Pollster.com: Brown 'likely winner'

Another very respected polling website has predicted Brown a winner.

Nate Silver's 538
gives Brown a 74% chance of prevailing while Stuart Rothenberg has the race a "lean takeover' by the GOP.

Now Pollster.com has examined the trendlines and finds the switch to Brown over the last fortnight to be solid and significant that Coakley's chances for a surprise upset depend largely on something approaching a miracle:

Of course, the same factors that make the trend toward Scott Brown so unusual also make the polling challenging and potentially misleading. Brown has moved up so rapidly partly because campaign has been truncated, but the rapid change also prompted a late avalanche of negative advertising by the Democrats directed at Brown. Because it is a special election being held on an usual date, Pollsters have no prior history to judge the size and demographics of the likely electorate. The likely voter problem is one reason why polling errors tend to be larger in special elections.

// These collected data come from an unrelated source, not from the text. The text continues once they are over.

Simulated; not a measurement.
{"formula": "SiAs", "space_group": "Cmc2_1", "property": "electric field gradients and quadrupole couplings", "method": {"name": "r²SCAN+rVV10", "program": "dft", "known_error": "In our tests on 74 crystals, 83 quadrupole couplings of various elements lay typically 10% from the measured ones, and within 25% four times in five, though small ones can be far off."}, "notes": ["The gradients are for atoms at rest. Vzz is the tensor's principal value of largest size. A coupling is the size of eQVzz/h, for the isotope's tabulated quadrupole moment Q (Stone, IAEA, INDC(NDS)-0833, 2021). A site's number counts its element's sites in the structure's order.", "The remaining notes are on the crystal's structure and ground state.", "The gap in r²SCAN+rVV10 is typically 20 to 30% too narrow, by our tests."], "values": {"sites": {"Si1": {"Vzz_1e21_V_per_m2": -2.42, "asymmetry": 0.1}, "Si2": {"Vzz_1e21_V_per_m2": -2.41, "asymmetry": 0.09}, "Si3": {"Vzz_1e21_V_per_m2": -2.11, "asymmetry": 0.02}, "Si4": {"Vzz_1e21_V_per_m2": -2.02, "asymmetry": 0.03}, "Si5": {"Vzz_1e21_V_per_m2": -2.08, "asymmetry": 0.02}, "Si6": {"Vzz_1e21_V_per_m2": -2.04, "asymmetry": 0.04}, "As1": {"Vzz_1e21_V_per_m2": -8.83, "asymmetry": 0.23, "Vzz_axis": "at 57° to its shortest bond (to Si)", "isotope": "75As", "quadrupole_coupling_size_MHz": 66.4, "highest_NQR_line_MHz": 33.5}, "As2": {"Vzz_1e21_V_per_m2": -9.72, "asymmetry": 0.07, "Vzz_axis": "at 59° to its shortest bond (to Si)", "isotope": "75As", "quadrupole_coupling_size_MHz": 73.1, "highest_NQR_line_MHz": 36.6}, "As3": {"Vzz_1e21_V_per_m2": -9.07, "asymmetry": 0.22, "Vzz_axis": "at 57° to its shortest bond (to Si)", "isotope": "75As", "quadrupole_coupling_size_MHz": 68.2, "highest_NQR_line_MHz": 34.4}, "As4": {"Vzz_1e21_V_per_m2": -7.88, "asymmetry": 0.17, "Vzz_axis": "at 51° to its shortest bond (to Si)", "isotope": "75As", "quadrupole_coupling_size_MHz": 59.3, "highest_NQR_line_MHz": 29.8}, "As5": {"Vzz_1e21_V_per_m2": -9.66, "asymmetry": 0.07, "Vzz_axis": "at 59° to its shortest bond (to Si)", "isotope": "75As", "quadrupole_coupling_size_MHz": 72.6, "highest_NQR_line_MHz": 36.3}, "As6": {"Vzz_1e21_V_per_m2": -8.06, "asymmetry": 0.17, "Vzz_axis": "at 51° to its shortest bond (to Si)", "isotope": "75As", "quadrupole_coupling_size_MHz": 60.6, "highest_NQR_line_MHz": 30.5}}}, "structure": {"cell": {"a": 3.664, "b": 21.223, "c": 14.201}, "sites": [["Si", "4a", 0, 0.0619, 0], ["Si", "4a", 0, 0.1684, 0.0415], ["Si", "4a", 0, 0.2037, 0.6096], ["Si", "4a", 0, 0.2062, 0.4454], ["Si", "4a", 0, 0.434, 0.9318], ["Si", "4a", 0, 0.4365, 0.0961], ["As", "4a", 0, 0.0011, 0.1432], ["As", "4a", 0, 0.1134, 0.3521], ["As", "4a", 0, 0.2293, 0.8984], ["As", "4a", 0, 0.3129, 0.6458], ["As", "4a", 0, 0.3437, 0.1893], ["As", "4a", 0, 0.4569, 0.3956]], "relaxed_in": "r²SCAN+rVV10", "starting_structure": "a guess, made by putting other elements into another crystal's structure, and relaxing or resizing it with learned potentials"}, "ground_state": {"method": "r²SCAN+rVV10", "program": "dft", "energy_above_hull_meV_per_atom": 0, "magnetic_order": "none"}, "notes_on_the_results": {"notes": ["By Löwdin's projections, As2's p orbital along the axis of Vzz holds 1.33 electrons, and the two across it 1.06 each on average; As3's p orbital along the axis of Vzz holds 1.34 electrons, and the two across it 1.08 each on average; As5's p orbital along the axis of Vzz holds 1.34 electrons, and the two across it 1.06 each on average. These counts move charge from anions to cations, so they compare only between sites with like neighbours, and to about 0.03 electron. In our tests such counts followed large changes of a gradient, but not always those of about 10%."]}, "run_times": {"this_property": ["r²SCAN+rVV10 single point with electric field gradients (24 atoms, 80 k-points): 22 s on 16 vCPUs (AMD EPYC).", "r²SCAN+rVV10 single point (24 atoms, 80 k-points): 29 s on 16 vCPUs (AMD EPYC).", "Together these used 14 vCPU-minutes."]}}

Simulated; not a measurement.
{"formula": "Rb3LaPm2S6", "space_group": "C2/m", "property": "relaxed structure and formation energy", "method": {"name": "r²SCAN+rVV10", "program": "our DFT code"}, "notes": ["A learned potential took the relaxation's first steps, and DFT finished it. No distortion of lower symmetry was looked for, except any that an order of spins or orbitals brings, so the crystal may be unstable against one.", "The hull is built from a list of measured and predicted phases of these elements, in the same method. Most of those were relaxed by a learned potential and then loosely by DFT, which in a few left the potential's cell as it was.", "The density takes Pm's mass number as 145.", "A label such as Rb1 counts that element's sites, in the structure's order.", "The formation energy is relative to bcc Rb, double hcp La, double hcp Pm and orthorhombic S₈.", "Our list of phases has no other structure of this formula, so none was compared.", "Pm is calculated as trivalent, with its 4f electrons held in the core, so their moment and levels are left out. Its PAW file is pslibrary's, regenerated with an added f projector that was set by agreement with VASP.", "Holding 4f in the core leaves false steps in formation energy from one lanthanide to the next. The energy above the hull mostly cancels these steps. A frozen 4f shell overstates the lanthanides' contraction. In our r²SCAN tests against measured cells, insulators' volumes were typically 2% too large with Pr or Nd and 1 to 2% too small with Dy to Tm, against 0.5% too large with Y, La or Lu.", "Promethium has no stable isotope, so this crystal is radioactive.", "The gap in r²SCAN+rVV10 is usually too narrow, but the 4f levels that are left out, above all Pr's and Tb's, can really lie inside a wide gap, and make the real one narrower still."], "values": {"formation_energy_eV_per_atom": -2.159, "energy_above_hull_meV_per_atom": 1, "band_gap_eV": 2.67, "gap_is_direct": false, "least_direct_gap_eV": 2.9, "density_g_per_cm3": 4.16, "volume_Å3_per_atom": 29.18, "magnetic_order_without_4f_moments": "none", "dimensions_of_bonding": 3, "is_polar": false, "nearest_neighbours_Å": {"Pm–S": 2.85, "La–S": 2.9, "Rb–S": 3.31}, "neighbours": {"Rb1": "6 S (2 at 3.31 and 4 at 3.35 Å) [RbS₆ octahedron, angles 78 to 102°]", "Rb2": "6 S (2 at 3.31 and 4 at 3.35 Å) [RbS₆ octahedron, angles 77 to 102°]", "La": "6 S at 2.90 Å [LaS₆ octahedron, angles 85 to 95°]", "Pm": "6 S at 2.85 Å [PmS₆ octahedron, angles 85 to 94°]", "S1": "2 Pm at 2.85 Å, 1 La at 2.90 Å and 3 Rb (1 at 3.31 and 2 at 3.35 Å)", "S2": "2 Pm at 2.85 Å, 1 La at 2.90 Å and 3 Rb (1 at 3.31 and 2 at 3.35 Å)"}, "lowest_mixture_of_other_formulas": [{"formula": "RbPmS2", "space_group": "R-3m", "share_of_atoms": 0.667, "formation_energy_eV_per_atom": -2.145, "structure_is_by_analogy": true}, {"formula": "RbLaS2", "space_group": "R-3m", "share_of_atoms": 0.333, "formation_energy_eV_per_atom": -2.191, "structure_is_from": "the Materials Project"}], "energy_above_that_mixture_meV_per_atom": 1}, "structure": {"cell": {"a": 7.284, "b": 12.618, "c": 7.996, "beta": 107.68}, "sites": [["Rb", "2a", 0, 0, 0], ["Rb", "4g", 0, 0.3339, 0], ["La", "2d", 0, 0.5, 0.5], ["Pm", "4h", 0, 0.1667, 0.5], ["S", "4i", 0.2275, 0, 0.6995], ["S", "8j", 0.2361, 0.3305, 0.6995]], "relaxed_in": "r²SCAN+rVV10", "before_relaxation": {"source": "a calculated one from the Alexandria database", "space_group": "C2/m", "cell": {"a": 7.338, "b": 12.708, "c": 8.085, "beta": 107.61}, "sites": [["Rb", "2a", 0, 0, 0], ["Rb", "4g", 0, 0.3337, 0], ["La", "2d", 0, 0.5, 0.5], ["Pm", "4h", 0, 0.1667, 0.5], ["S", "4i", 0.2267, 0, 0.6965], ["S", "8j", 0.2349, 0.3306, 0.6965]]}}, "notes_on_the_results": {"notes": ["Through its 6 S, La shares edges with 6 Pm. Through its 6 S, Pm shares edges with 3 La and 3 Pm. That count leaves out Rb.", "No moments survive from a start with parallel spins.", "The band gap is indirect, from Γ to the zone-boundary point k = (0, 1, 0). The least direct gap lies at a point near k = (0.52, 0.34, −0.45). Here k is in the reciprocal axes of the conventional cell."], "on_the_method": {"known_error": "On compounds with a large volume per atom in our tests, it missed measured formation enthalpies by 0.06 eV per atom and volumes by 1.7% on average. Its competing phases and elements may have used any of our builds. Put on one zero, their energies agreed within 0.13 meV per atom in nine of ten, but about one magnetic run in fifty ended in another state."}}, "run_times": {"relaxation_and_ground_state": ["The learned potential PET-OMat, first guess at the structure, which DFT may not use (12 atoms): 5 s on 4 vCPUs (AMD EPYC).", "Our DFT code, r²SCAN+rVV10 single point (12 atoms, 24 k-points, spin-polarised): 20 s on 4 vCPUs (Intel Xeon).", "Our DFT code, r²SCAN+rVV10 single point (12 atoms, 108 k-points): 10 s on 16 vCPUs (Intel Xeon).", "Our DFT code, r²SCAN+rVV10 relaxation (12 atoms, 24 k-points, 4 steps): 11 s on 16 vCPUs (Intel Xeon).", "Our DFT code, r²SCAN+rVV10 single point with band energies, 3 runs (12 atoms, 30 k-points): from 5 s (bands at 47 k-points) to 10 s (bands at 69 k-points) on 16 vCPUs (Intel Xeon), summing to 23 s.", "Together these used 13 vCPU-minutes."]}}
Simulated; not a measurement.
{"series": "Capture at the levels of v_Si in hafnon, HfSiO₄", "what_changes": "the charge", "about": "These values are gathered from the members' own records, and the series may have further members that aren't given here. A pair of members is compared in the methods that have both. The methods disagree on it if two put it in opposite orders, each by more than any stated margin, and it's otherwise too close to tell if one is within that margin. Signs are counted likewise. A percentage is null where the mean size is within the margin. Agreement between methods doesn't show that they're right.", "quantities": [{"quantity": "the level above the valence band, in eV", "methods_and_checks": ["DFT, in supercells of 120 to 224 sites, with the screened hybrid HSE06, r²SCAN with 1/ε∞ of exact exchange (DD-r²SCAN), the middle-range hybrid HISS and plain r²SCAN. Each has its own band edges and its own curves, along the line between the two charges' minima. A small v is a vacancy. HSE06's levels passed their lab check, missing 55 measured ones, mostly in Si, Ge and GaN, by 0.13 eV on average (10% of the gap), while HISS's and r²SCAN's failed it. HSE06's differences within a host missed by 0.14 eV, nearly their own mean size, its only three in oxides were about 0.4 eV too shallow, and no gate oxide or silicon nitride was checked."], "members": [{"member": "(+1/0)", "note": "Its own record has further notes.", "HSE06": 1.6, "DD-r²SCAN": 2.47, "HISS": 2.31}, {"member": "(0/-1)", "note": "Its own record has further notes.", "HSE06": 2.3, "DD-r²SCAN": 3.02, "HISS": 2.84}, {"member": "(-2/-3)", "note": "-2 is never the stable charge. -3 is never the stable charge. Its own record has further notes.", "HSE06": 2.74, "DD-r²SCAN": 3.61, "HISS": 3.48, "r²SCAN": 1.91}], "agreement": {"margin": 0.03, "all methods": {"on_each_member's_sign": {"agree": 3, "disagree": 0}, "on_each_pair's_order": {"agree": 3, "disagree": 0}}, "DD-r²SCAN against HSE06": {"on_each_member's_sign": {"agree": 3, "disagree": 0}, "on_each_pair's_order": {"agree": 3, "disagree": 0}, "mean_difference": 0.82, "mean_absolute_difference_as_percent_of_the_mean_size": 37.0, "mean_absolute_difference_in_changes_between_members_as_percent_of_their_mean_size": 13.2}, "HISS against HSE06": {"on_each_member's_sign": {"agree": 3, "disagree": 0}, "on_each_pair's_order": {"agree": 3, "disagree": 0}, "mean_difference": 0.663, "mean_absolute_difference_as_percent_of_the_mean_size": 30.0, "mean_absolute_difference_in_changes_between_members_as_percent_of_their_mean_size": 17.5}}}, {"quantity": "the mean of the two charges' relaxation energies, in eV", "methods_and_checks": ["DFT, in supercells of 120 to 224 sites, with the screened hybrid HSE06, r²SCAN with 1/ε∞ of exact exchange (DD-r²SCAN), the middle-range hybrid HISS and plain r²SCAN. Each has its own band edges and its own curves, along the line between the two charges' minima. A small v is a vacancy. These missed their lab check: 20 in HSE06, mostly in GaN, were too large by 0.17 eV on average (53% of their mean), as an offset and not a factor, though changes within a host were good to 28%."], "members": [{"member": "(+1/0)", "note": "Its own record has further notes.", "HSE06": 1.4, "DD-r²SCAN": 1.61, "HISS": 1.69}, {"member": "(0/-1)", "note": "Its own record has further notes.", "HSE06": 1.45, "DD-r²SCAN": 1.58, "HISS": 1.65}, {"member": "(-2/-3)", "note": "-2 is never the stable charge. -3 is never the stable charge. Its own record has further notes.", "HSE06": 1.46, "DD-r²SCAN": 1.7, "HISS": 1.75, "r²SCAN": 1.07}], "agreement": {"margin": 0.03, "all methods": {"on_each_member's_sign": {"agree": 3, "disagree": 0}, "on_each_pair's_order": {"agree": 1, "disagree": 1, "too_close_to_tell": 1}}, "DD-r²SCAN against HSE06": {"on_each_member's_sign": {"agree": 3, "disagree": 0}, "on_each_pair's_order": {"agree": 1, "disagree": 0, "too_close_to_tell": 2}, "mean_difference": 0.193, "mean_absolute_difference_as_percent_of_the_mean_size": 13.5, "mean_absolute_difference_in_changes_between_members_as_percent_of_their_mean_size": 183.3}, "HISS against HSE06": {"on_each_member's_sign": {"agree": 3, "disagree": 0}, "on_each_pair's_order": {"agree": 1, "disagree": 1, "too_close_to_tell": 1}, "mean_difference": 0.26, "mean_absolute_difference_as_percent_of_the_mean_size": 18.1, "mean_absolute_difference_in_changes_between_members_as_percent_of_their_mean_size": 150.0}}}, {"quantity": "the classical barrier to capturing an electron, in eV, where the level is in the gap and the curves give one under 2.5", "methods_and_checks": ["DFT, in supercells of 120 to 224 sites, with the screened hybrid HSE06, r²SCAN with 1/ε∞ of exact exchange (DD-r²SCAN), the middle-range hybrid HISS and plain r²SCAN. Each has its own band edges and its own curves, along the line between the two charges' minima. A small v is a vacancy. These missed their lab check: half of 16 in HSE06 were 0.12 to 2.3 eV where the measured activation energy is under 0.09, so a high one doesn't show that the real capture is slow."], "members": [{"member": "(+1/0)", "note": "Its own record has further notes. HSE06's is over 2.5."}, {"member": "(0/-1)", "note": "Its own record has further notes.", "HSE06": 2.1, "DD-r²SCAN": 2.29, "HISS": 1.97}, {"member": "(-2/-3)", "note": "-2 is never the stable charge. -3 is never the stable charge. Its own record has further notes. HSE06's is 1.6 to over 2.5, by where the extension begins.", "DD-r²SCAN": 1.97, "HISS": 1.5}], "agreement": {"margin": 0.03, "all methods": {"on_each_member's_sign": {"agree": 2, "disagree": 0}, "on_each_pair's_order": {"agree": 1, "disagree": 0}}, "HISS against DD-r²SCAN": {"on_each_member's_sign": {"agree": 2, "disagree": 0}, "on_each_pair's_order": {"agree": 1, "disagree": 0}, "mean_difference": -0.395, "mean_absolute_difference_as_percent_of_the_mean_size": 18.5, "mean_absolute_difference_in_changes_between_members_as_percent_of_their_mean_size": 46.9}}}, {"quantity": "the classical barrier to capturing a hole, in eV, where the level is in the gap and the curves give one under 2.5", "methods_and_checks": ["DFT, in supercells of 120 to 224 sites, with the screened hybrid HSE06, r²SCAN with 1/ε∞ of exact exchange (DD-r²SCAN), the middle-range hybrid HISS and plain r²SCAN. Each has its own band edges and its own curves, along the line between the two charges' minima. A small v is a vacancy. These missed their lab check: half of 16 in HSE06 were 0.12 to 2.3 eV where the measured activation energy is under 0.09, so a high one doesn't show that the real capture is slow."], "members": [{"member": "(+1/0)", "note": "Its own record has further notes. HSE06's rests on an extended curve.", "HSE06": 0.0, "DD-r²SCAN": 0.12, "HISS": 0.06}, {"member": "(0/-1)", "note": "Its own record has further notes. HSE06's rests on an extended curve.", "HSE06": 0.27, "DD-r²SCAN": 0.77, "HISS": 0.48}, {"member": "(-2/-3)", "note": "-2 is never the stable charge. -3 is never the stable charge. Its own record has further notes. HSE06's is 0.3 to 0.5, by where the extension begins.", "DD-r²SCAN": 0.72, "HISS": 0.52, "r²SCAN": 0.19}], "agreement": {"margin": 0.03, "all methods": {"on_each_member's_sign": {"agree": 2, "disagree": 0, "too_close_to_tell": 1}, "on_each_pair's_order": {"agree": 2, "disagree": 1}}, "HISS against DD-r²SCAN": {"on_each_member's_sign": {"agree": 3, "disagree": 0}, "on_each_pair's_order": {"agree": 2, "disagree": 1}, "mean_difference": -0.183, "mean_absolute_difference_as_percent_of_the_mean_size": 34.2, "mean_absolute_difference_in_changes_between_members_as_percent_of_their_mean_size": 35.4}, "HSE06 against DD-r²SCAN": {"on_each_member's_sign": {"agree": 1, "disagree": 0, "too_close_to_tell": 1}, "on_each_pair's_order": {"agree": 1, "disagree": 0}, "mean_difference": -0.31, "mean_absolute_difference_as_percent_of_the_mean_size": 69.7, "mean_absolute_difference_in_changes_between_members_as_percent_of_their_mean_size": 58.5}}}]}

So while we have the Wofford experience on one hand, we have the lessons of the New Hampshire Democratic primary in 2008 and the special election in New York's 23rd District this past fall on the other. In both cases, candidates surged in the final polls, only to see their apparent leads disintegrate on Election Day. What those races had in common were huge surprise developments that occurred a few days days before the election (Barack Obama's Iowa victory and the withdrawal of Dede Scozzafava) that helped shake up the race, fuel the polling surge and -- perhaps -- provoke voters to focus more closely on their choices and rethink their preferences in the final hours.

Does the nationalization of the Massachusetts Senate race combined with the heavy negative advertising blitz qualify as the same sort of last minute surprise? Perhaps, but it seems like a stretch to me.

Blumenthal reports on the last tracking poll done by the Democrats:

Yes, the internal Coakley campaign poll numbers that have leaked out show a dead even race and perhaps a slight improvement over last week. However, there was more than one internal poll conducted by Democrats A little birdie tells me that the final tracking survey conducted by the Mellman Group for the Democratic Senatorial Campaign Committee had Brown ahead by five points.

So for me it boils down to this: I was a Democratic consultant for long enough to want to believe that Coakley can still prevail, and there is still a remote chance that the polls in this race will be as misleading as they were in New Hampshire. However, my head is not my heart. Barring another polling meltdown, Scott Brown is the likely winner.

Many are expecting an early night but I'm not so sure. A 5 point victory sounds about right from what I've seen which means the networks will probably hold their calls until enough of the popular vote is tallied to be sure.